Amtrak held up again

For the first time ever, Amtrak is expected to hit the 30 million milestone on Sept. 30. That's how many passengers it will have served over the previous 12 months, an annual increase in train ridership of 6.4 percent — a remarkably robust result given the nation's high unemployment rate and challenging economic circumstances.

That's something to be celebrated. The public's embrace of passenger rail recognizes both improvements in Amtrak and the diminishment of alternatives, as highways and air travel become increasingly congested. It's also a vote for clean energy; trains are a far more fuel-efficient means of travel than most other forms of motorized transport.

Yet Amtrak finds itself back in a familiar spot. Last week, a House appropriations subcommittee approved a 2012 funding bill that reduces Amtrak's operating budget by 60 percent and puts an end to state-supported routes in 15 states from New York to California.

The savings to the federal budget would be relatively small ($357 million), but the consequences for Amtrak and for the states would be huge. These so-called "short corridors" provide service to an estimated 9 million passengers annually, and the loss of those customers would raise costs for Amtrak's core operations, including those in Baltimore and the Northeast Corridor. Meanwhile, states are facing their own budgetary woes and would be hard-pressed to find a way to make up the loss of federal dollars and maintain service on the 150 trains affected by the decision.

Meanwhile, the same House panel has zeroed out funding for high-speed rail, one of President Barack Obama's signature transportation programs. Apparently, the Republican majority has decided that Americans aren't interested in the kind of fast, clean and efficient rail service that has become commonplace in other industrialized nations, from China and Japan to Europe.

There's a reason why the GOP attack on Amtrak funding sounds like a case of deja vu. President George W. Bush tried to zero out the passenger rail budget in 2005, and fiscal conservatives have made Amtrak the poster child for Washington's budgetary excesses for a decade.

But while Amtrak's failings are numerous, Congress has mostly itself to blame, as the organization has been chronically underfunded and micromanaged throughout its existence. Amtrak has never been able to provide European-style service because it's never had the budget to keep its infrastructure in anything close to that condition.

It's reasonable to argue what corridors would be best served by Amtrak or high-speed rail. Obviously, priority should be given cities with the greatest potential demand for service (an argument for upgrading the Northeast service above all, in our opinion). But killing the program entirely is extremely shortsighted at a time of rising gasoline prices and congested roads.

Conservatives like to attack government subsidies given to rail passengers while ignoring the billions of taxpayer dollars spent on highways and airports. Nor do they usually factor the cost of climate change and the nation's unhealthy dependence on foreign sources of oil into any cost-benefit equation.
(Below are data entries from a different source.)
Computed values

We ran r2SCAN+rVV10 on SrMg5SbAs3 (P3m1) and found that its minimum CB to CB+1 separation ΔE_min around the CBM is 0.12 eV and its limited electron DOS mass is 1.63 m_e.
We ran DFT (r2SCAN) on Dion–Jacobson CsBa2Nb3O10 and found that its minimum CB to CB+1 separation ΔE_min around the CBM is 0.52 eV and its minimum VB1–VB2 splitting over states near the VBM is 0.00 eV.
We ran DFT (r2SCAN) on RbPb2Ta3O10 (Amm2) and found that its minimum CB to CB+1 separation ΔE_min around the CBM is 0.00 eV and its minimum VB1–VB2 splitting over states near the VBM is 0.16 eV.
When Ca2In3I7 (Immm) is calculated with DFT (r2SCAN), the minimum CB to CB+1 separation ΔE_min around the CBM is 0.72 eV, the minimum VB1–VB2 splitting over states near the VBM is 0.67 eV and the avg. in-plane mh* from r2SCAN is 0.40 m_e.
We ran DFT (r2SCAN) on Mg2P2Se6 (R-3) and found that its minimum CB to CB+1 separation ΔE_min around the CBM is 0.07 eV, its minimum VB1–VB2 splitting over states near the VBM is 0.25 eV and its avg. in-plane mh* from r2SCAN is 0.69 m_e.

The timing couldn't be worse. The proposal would kill jobs, not just at Amtrak but for those businesses that rely on the short-service trains that would lose federal support. How can Washington on the one hand pass any form of tax cuts or infrastructure spending, as President Obama has proposed in his jobs bill, while simultaneously killing economic growth with the other hand?

Amtrak's ridership numbers suggest Americans desire more alternatives in the nation's transportation network, not fewer. Passenger rail can work — if given the chance. The 125-mph (or faster) train is not some exotic rocket science; it's a way of life in much of the industrialized world.

This is not a matter of government excess but a prudent investment in this nation's economy and competitiveness. How unfortunate that some in Congress cannot see the difference.